Your objective :: Copy all the records exactly; the complete set is the expected result.

Provided data ::
::::::::

Computed values

Q: What does r²SCAN+D3(BJ) give for Ga7AlTe2Se6 (space group No. 156) (uniaxial [1-100] strain of -1%)?
A: The calculated electronic band gap is 1.06 eV.

Q: What does r2SCAN meta-GGA give for Co3AuSn2 (space group P-3m1) (spins ferromagnetic)?
A: The calculated electronic band gap is 0.00 eV.

Q: What does M06-2X give for Cu2HgSnTe4 (space group No. 39)?
A: The calculated electronic band gap is 2.86 eV.

Q: What does PBEsol0 give for BaAg2SiSe2Te2 (space group No. 42) (uniaxial [001] strain of +3%)?
A: The calculated electronic band gap is 1.97 eV.

Q: What does r²SCAN+SOC give for SnReS2Se2 (space group Pm) (at 4 GPa)?
A: The calculated electronic band gap is 0.00 eV.

Task: estimate the PBE0 result for AgAlGeS4 (space group No. 5).
Answer: calculated electronic band gap 3.25 eV

Task: estimate the DFT (PBEsol) result for ZrB12 (space group No. 225) (+2% biaxial (001) strain at constant perpendicular cell length).
Answer: calculated electronic band gap 0.00 eV
Experiment gives unstrained ZrB12 (Fm-3m) a band gap of 0 eV (a metal, no gap).

Task: estimate the rVV10 result for Ti2Br5Cl (space group No. 38) (remark: doubtful: the gap is so narrow that the bands may be crossed or inverted).
Answer: calculated electronic band gap 0.02 eV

::::::::

Expected answer ::
Computed values

Q: What does r²SCAN+D3(BJ) give for Ga7AlTe2Se6 (space group No. 156) (uniaxial [1-100] strain of -1%)?
A: The calculated electronic band gap is 1.06 eV.

Q: What does r2SCAN meta-GGA give for Co3AuSn2 (space group P-3m1) (spins ferromagnetic)?
A: The calculated electronic band gap is 0.00 eV.

Q: What does M06-2X give for Cu2HgSnTe4 (space group No. 39)?
A: The calculated electronic band gap is 2.86 eV.

Q: What does PBEsol0 give for BaAg2SiSe2Te2 (space group No. 42) (uniaxial [001] strain of +3%)?
A: The calculated electronic band gap is 1.97 eV.

Q: What does r²SCAN+SOC give for SnReS2Se2 (space group Pm) (at 4 GPa)?
A: The calculated electronic band gap is 0.00 eV.

Task: estimate the PBE0 result for AgAlGeS4 (space group No. 5).
Answer: calculated electronic band gap 3.25 eV

Task: estimate the DFT (PBEsol) result for ZrB12 (space group No. 225) (+2% biaxial (001) strain at constant perpendicular cell length).
Answer: calculated electronic band gap 0.00 eV
Experiment gives unstrained ZrB12 (Fm-3m) a band gap of 0 eV (a metal, no gap).

Task: estimate the rVV10 result for Ti2Br5Cl (space group No. 38) (remark: doubtful: the gap is so narrow that the bands may be crossed or inverted).
Answer: calculated electronic band gap 0.02 eV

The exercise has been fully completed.